In a OPS point of view the VM has to be managed : the VM is the unit to be backup, monitored, alarmed, upgraded… You can move it over multiple physical servers… In fact OPS do not really have to consider the containers itself. The way a container has been packaged, including all its dependencies, is for OPS just an easier way to industrialize applications. It is also a good solution to move an application from a server to another as the application, through the container is portable by owning all its specificities and dependencies. Said differently, in my point of view, containers providing a solution to keep existing infra process in place and simplify industrialization & management.

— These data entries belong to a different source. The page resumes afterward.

18.307", "Si 3.861 1.911 19.681", "Si 0.010 5.787 19.647", "Si 3.861 5.782 19.681", "Si 0.011 1.906 19.647", "Si 0.011 -0.003 21.029", "Si 3.861 3.847 21.023", "Si 3.861 -0.003 21.067", "Si 0.010 3.847 20.966", "Si 1.916 -0.003 22.415", "Si 5.814 3.847 22.342", "Si 5.806 -0.003 22.415", "Si 1.907 3.847 22.341", "Si 1.894 1.958 23.737", "Si 5.828 5.737 23.738", "Si 1.894 5.736 23.737", "Si 5.828 1.957 23.738", "Si 3.861 2.101 24.989", "Si 0.012 5.748 25.169", "Si 3.861 5.590 24.989", "Si 0.012 1.945 25.169", "Ga 0.012 -0.003 26.534", "Ga 3.861 3.846 26.546", "Pb 3.860 -0.004 26.439", "Si 0.011 3.847 26.536", "P 1.827 -0.003 28.038", "P 5.843 3.847 27.905", "P 5.896 -0.002 28.037", "P 1.880 3.847 27.905", "Ga 1.902 1.943 29.327", "Ga 5.822 5.752 29.326", "Ga 1.902 5.751 29.327", "Ga 5.822 1.944 29.326", "P 3.862 1.948 30.649", "P 0.012 5.751 30.725", "P 3.862 5.747 30.649", "P 0.012 1.943 30.725", "Ga 0.012 -0.002 32.053", "Ga 3.862 3.848 32.044", "Ga 3.862 -0.002 31.997", "Ga 0.012 3.847 32.093", "P 1.951 -0.002 33.391", "P 5.774 3.848 33.422", "P 5.773 -0.002 33.391", "P 1.950 3.848 33.421", "Ga 1.946 1.916 34.765", "Ga 5.778 5.780 34.766", "Ga 1.946 5.780 34.765", "Ga 5.779 1.916 34.765", "P 3.862 1.918 36.133", "P 0.012 5.778 36.117", "P 3.862 5.778 36.133", "P 0.012 1.918 36.117", "Ga 0.012 -0.002 37.483", "Ga 3.862 3.848 37.485", "Ga 3.862 -0.002 37.494", "Ga 0.012 3.848 37.474", "P 1.934 -0.001 38.847", "P 5.790 3.848 38.840", "P 5.790 -0.002 38.847", "P 1.935 3.848 38.841", "Ga 1.935 1.925 40.203", "Ga 5.789 5.772 40.203", "Ga 1.935 5.772 40.203", "Ga 5.789 1.925 40.202", "P 3.862 1.924 41.561", "P 0.012 5.772 41.564", "P 3.862 5.773 41.561", "P 0.012 1.926 41.564", "Ga 0.012 -0.001 42.920", "Ga 3.862 3.849 42.919", "Ga 3.862 -0.001 42.921", "Ga 0.012 3.849 42.925", "P 1.935 -0.001 44.280", "P 5.784 3.849 44.282", "P 5.788 -0.001 44.280", "P 1.940 3.849 44.282", "Ga 1.937 1.924 45.640", "Ga 5.786 5.774 45.640", "Ga 1.937 5.774 45.640", "Ga 5.786 1.924 45.640", "P 3.861 1.916 47.000", "P 0.012 5.766 47.000", "P 3.861 5.782 47.000", "P 0.012 1.932 47.000", "Ga 0.011 -0.001 48.341", "Ga 3.861 3.849 48.341", "Ga 3.861 -0.001 48.377", "Ga 0.011 3.849 48.376", "P 1.915 0.000 49.720", "P 5.765 3.849 49.720", "P 5.807 0.000 49.720", "P 1.957 3.849 49.720", "Ga 1.936 1.924 51.079", "Ga 5.786 5.774 51.079", "Ga 1.936 5.774 51.079", "Ga 5.786 1.925 51.079", "P 3.861 1.878 52.442", "P 0.011 5.727 52.442", "P 3.861 5.821 52.442", "P 0.011 1.971 52.442", "Ga 0.011 0.000 53.821", "Ga 3.861 3.849 53.821", "Si 3.861 0.000 53.778", "Si 0.011 3.849 53.778"]}, "run_times": ["r²SCAN relaxation in our DFT code, 17 runs (160 to 320 atoms): 74 to 500 s each on 16 vCPUs (AMD EPYC, Intel Xeon).", "search of the dopant's sites with the learned potential PET-MAD (160 atoms): 363 s on 16 vCPUs (AMD EPYC).", "r²SCAN single point in our DFT code, 14 runs (160 atoms): 34 to 487 s each on 16 vCPUs (AMD EPYC).", "run in our DFT code that needed a larger machine (160 atoms): 222 s on 16 vCPUs (AMD EPYC).", "HSE06 single point in our DFT code (160 atoms): 172 s on 60 vCPUs (Intel Xeon).", "HSE06 single point in our DFT code, 3 runs (160 atoms): 162 to 218 s each on 32 vCPUs (AMD EPYC).", "HSE06 single point in our DFT code, 4 runs (160 atoms): 98 to 173 s each on 16 vCPUs (AMD EPYC).", "r²SCAN single point in our DFT code (320 atoms): 264 s on 60 vCPUs (Intel Xeon).", "r²SCAN single point in our DFT code, 2 runs (320 atoms): 391 to 440 s each on 32 vCPUs (AMD EPYC).", "r²SCAN band edges of a bulk crystal in our DFT code, 4 runs (2 atoms): 4 to 9 s each on 16 vCPUs (AMD EPYC).", "HSE06 band edges of a bulk crystal in our DFT code, 2 runs (2 atoms): 6 to 13 s each on 16 vCPUs (AMD EPYC)."]}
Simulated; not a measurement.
{"formula": "La4Bi4O3S8F", "space_group": "I-42m", "property": "Bader charges", "method": {"name": "r²SCAN+rVV10, with Bader's analysis of the density", "program": "our DFT code", "known_error": "In our tests on over 100 crystals, our DFT code's and VASP's mean charges of an element differed by 0.01 e in the median, and by about 0.3 e at most, in perchlorates, where our DFT code's match a calculation with all the electrons."}, "notes": ["Sites are numbered by element in the order of the structure's list, and are given only where an element's atoms differ by 0.05 e or more.", "A Bader charge is not an oxidation state: in a salt it's usually smaller, and in an alloy it also counts how the atoms share the space.", "Our own script averages the atoms' charges, and gives any maximum of the density on a bond between two like atoms of a non-metal or metalloid to those atoms.", "Electrons between the atoms, as in an electride, count as an atom's unless the density has a maximum there.", "The values leave out spin–orbit coupling."], "structure": {"cell": {"a": 5.727, "c": 27.076}, "sites": [["La", "8i", 0.2396, 0.2396, 0.0489], ["Bi", "8i", 0.2492, 0.2492, 0.3115], ["O", "2a", 0, 0, 0], ["O", "4c", 0, 0.5, 0], ["S", "8i", 0.2461, 0.2461, 0.4057], ["S", "8i", 0.245, 0.245, 0.1916], ["F", "2b", 0, 0, 0.5]], "relaxed_in": "r²SCAN+rVV10", "starting_structure": "a calculated one from the Materials Project"}, "values": {"mean_charges_e": {"La": 2.1, "Bi": 1.24, "O": -1.33, "S": -1.07, "F": -0.82}, "charges_of_unlike_sites_e": {"S1": -1.14, "S2": -0.99}, "mean_basin_volumes_Å3": {"La": 19.2, "Bi": 23.4, "O": 12.7, "S": 28.0, "F": 11.4}}, "ground_state": {"method": "r²SCAN+rVV10", "program": "our DFT code", "energy_above_hull_meV_per_atom": 2, "magnetic_order": "none"}, "notes_on_the_results": {"notes": ["The remaining notes are on the crystal's structure and ground state.", "The ground state's Fermi level lies about 0.5 eV above a gap of about 1.1 eV, with 1 electron between them for every 20 atoms.", "Spin–orbit coupling takes the ground state's density of states at the Fermi level from 0.19 to 0.15 per eV per atom."]}, "run_times": {"this_property": ["Our DFT code, r²SCAN+rVV10 single point with Bader charges (20 atoms, 243 k-points): 29 s on 16 vCPUs (AMD EPYC)."]}}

{"material": "amorphous Si₀.₉B₀.₁O₁.₉₅ on 4H-SiC", "family": "amorphous insulators on GaN and silicon carbide", "design": {"channel": "4H-SiC", "host": "Si", "guest": "B", "share": 0.1, "nitrogen": 0}, "what": "one periodic stack of amorphous Si₀.₉B₀.₁O₁.₉₅ and 4H-SiC(0001), with two interfaces", "formula": "B4C120H24O84Si153", "method": "Quenched from the melt with the learned potential PET-MAD, and partly relaxed in r²SCAN with the channel's inner planes held. The barriers use this stack's line-up, HSE06 edges for the channel, and dielectric-dependent PBE0 edges for the vibrating glass. The channel is two mirrored halves, whose backs are capped with hydrogen and face each other across a gap.", "check_against_measurements": {"summary": "Barriers for holes were compared with 18 photoemission values from three groups, mostly of simple oxides on GaN. A change of insulator within one group's values was 0.63 eV off, against 1.03 eV for predicting no change, but among the metal oxides alone it was hardly better than predicting no change. Barriers for electrons failed the same check (1.6 eV off, no better than no change), and oxynitrides, the interface's own dipole and the other properties are unchecked.", "properties": {"barrier for holes": {"bar": "missed, with an error in a change of 0.63 eV, where 0.5 was allowed and predicting no change gives 1.03", "least_change_taken_as_resolved": "0.65 eV"}}, "failed": {"barrier for electrons": "an error in a change of 1.63 eV, against a bar of 0.50 and 1.60 for predicting no change"}}, "known_limit": "Against 12 measured cases on GaN and SiC, ten of this method's conduction edges were within about 0.8 eV, as often high as low. MgO's was about 3 eV too low, and that of an oxide of Al and Ti 1.5 eV too high. So a change in the barrier for electrons between insulators was no better than predicting none.", "caveats": ["By our own rule, a cell is partly crystallised if its cations' strongest Bragg peak is over half a perfect crystal's. Glassy ones have 0.15 to 0.4 of it, and some lie between.", "The hybrid's gaps of these glasses can miss those of real films by about 2 eV either way. Silica's is 9.9 eV against a measured 8.9 (Afanas'ev and Stesmans, 2000), and MgO's barriers on GaN are 2.3 eV for holes and 0.1 for electrons, against a measured 1.2 and 2.8 (Supardan and colleagues, 2019)."], "against_photoemission": "This very pair wasn't compared. In the check's SiO₂ on 4H-SiC, the insulator's conduction edge over the channel's valence edge is 0.13 eV above one group's measured value, and the barrier for holes is 0.88 eV above one group's measured value. This design may miss by another amount.", "quench_ps": 13.8, "partly_crystallised": false, "strongest_bragg_peak_of_the_cations": 0.2, "barriers_ev": {"electrons": 2.97, "holes": 3.913}, "r2scan_gap_at_one_k_point_ev": 3.017, "largest_force_left_ev_angstrom": 0.049, "structure_from_learned_potential": {"lattice_angstrom": [[9.228, 5.328, 0.0], [-9.228, 5.328, 0.0], [0.0, 0.0, 46.077]], "sites_fractional": [["Si", 0.0044, 0.5049, 0.5945], ["Si", 0.1639, 0.8371, 0.5941], ["Si", 0.0048, 0.0087, 0.596], ["Si", 0.1659, 0.3347, 0.5923], ["Si", 0.3312, 0.6673, 0.594], ["Si", 0.3324, 0.1726, 0.5955], ["Si", 0.5008, 0.5029, 0.5926], ["Si", 0.6669, 0.8323, 0.5945], ["Si", 0.4967, 0.9959, 0.5983], ["Si", 0.675, 0.3379, 0.5962], ["Si", 0.8331, 0.6698, 0.593], ["Si", 0.8292, 0.1684, 0.5962], ["C", 0.1672, 0.6713, 0.5804], ["C", 0.3348, 0.0038, 0.583], ["C", 0.1678, 0.1688, 0.5796], ["C", 0.3329, 0.502, 0.5802], ["C", 0.5002, 0.8346, 0.5822], ["C", 0.5041, 0.335, 0.5824], ["C", 0.667, 0.6689, 0.579], ["C", 0.8342, 0.0033, 0.5829], ["C", 0.6623, 0.1649, 0.5825], ["C", 0.837, 0.5035, 0.5811], ["C", 0.9993, 0.839, 0.5812], ["C", 0.9969, 0.3341, 0.5813], ["Si", 0.1665, 0.6674, 0.5398], ["Si", 0.3343, 0.001, 0.5409], ["Si", 0.1667, 0.1664, 0.5395], ["Si", 0.3334, 0.5005, 0.5396], ["Si", 0.5001, 0.834, 0.5406], ["Si", 0.5009, 0.3331, 0.5405], ["Si", 0.6667, 0.6672, 0.5392], ["Si", 0.8338, 0.0008, 0.5408], ["Si", 0.6651, 0.1657, 0.5409], ["Si", 0.8338, 0.5002, 0.5401], ["Si", 0.9999, 0.8348, 0.5401], ["Si", 0.9987, 0.333, 0.5402], ["C", 0.1667, 0.5, 0.5266], ["C", 0.3333, 0.8333, 0.5266], ["C", 0.1667, 1.0, 0.5266], ["C", 0.3333, 0.3333, 0.5266], ["C", 0.5, 0.6667, 0.5266], ["C", 0.5, 0.1667, 0.5266], ["C", 0.6667, 0.5, 0.5266], ["C", 0.8333, 0.8333, 0.5266], ["C", 0.6667, 1.0, 0.5266], ["C", 0.8333, 0.3333, 0.5266], ["C", 0.0, 0.6667, 0.5266], ["C", 0.0, 0.1667, 0.5266], ["Si", 0.1667, 0.5, 0.4855], ["Si", 0.3333, 0.8333, 0.4855], ["Si", 0.1667, 1.0, 0.4855], ["Si", 0.3333, 0.3333, 0.4855], ["Si", 0.5, 0.6667, 0.4855], ["Si", 0.5, 0.1667, 0.4855], ["Si", 0.6667, 0.5, 0.4855], ["Si", 0.8333, 0.8333, 0.4855], ["Si", 0.6667, 1.0, 0.4855], ["Si", 0.8333, 0.3333, 0.4855], ["Si", 0.0, 0.6667, 0.4855], ["Si", 0.0, 0.1667, 0.4855], ["C", 0.1667, 0.6667, 0.4718], ["C", 0.3333, 0.0, 0.4718], ["C", 0.1667, 0.1667, 0.4718], ["C", 0.3333, 0.5, 0.4718], ["C", 0.5, 0.8333, 0.4718], ["C", 0.5, 0.3333, 0.4718], ["C", 0.6667, 0.6667, 0.4718], ["C", 0.8333, 0.0, 0.4718], ["C", 0.6667, 0.1667, 0.4718], ["C", 0.8333, 0.5,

In a DEV point of view, the VM is not anymore to be considered, only the container have to be managed if the standard VM does not contain the needed dependencies you just have to add them into the container and deliver it. The industrialization is easy and the final architecture can be tested on dev environment. Associated with solution like chef or puppet it is also possible to manage the container configuration from the DEV side in sync with OPS team.
All that said what in fact is really important is to consider that OPS process are depending on the hosting solution : the way you backup / monitor / upgrade depends on the hosting solution : Internal processes & tools will differ from a public cloud and also differ from a managed private cloud. This is impacting applications over norms on top of OPS scripts are built. The container solution, by creating logical association, solves it. It makes the container / applications portable over many OPS provider.
As a conclusion of this, I would say, YES, Docker is a revolution : it makes it the first real opportunity to create a DEVOPS organisation based on a DEV / OPS(s) existing organiszations where we can continue to have one or more dedicated OPS teams and a DEV team, working on the same processes in an efficient way. And this is a really good news because expecting DEV to becomes OPS in large compagny makes no sense and expecting different OPS to converge on the same industrialization standards is not more possible. So if you just have to retain one thing of this : in a multi-sourcing infrastructure context or to not be IaaS provider dependent, you must quickly look to Docker.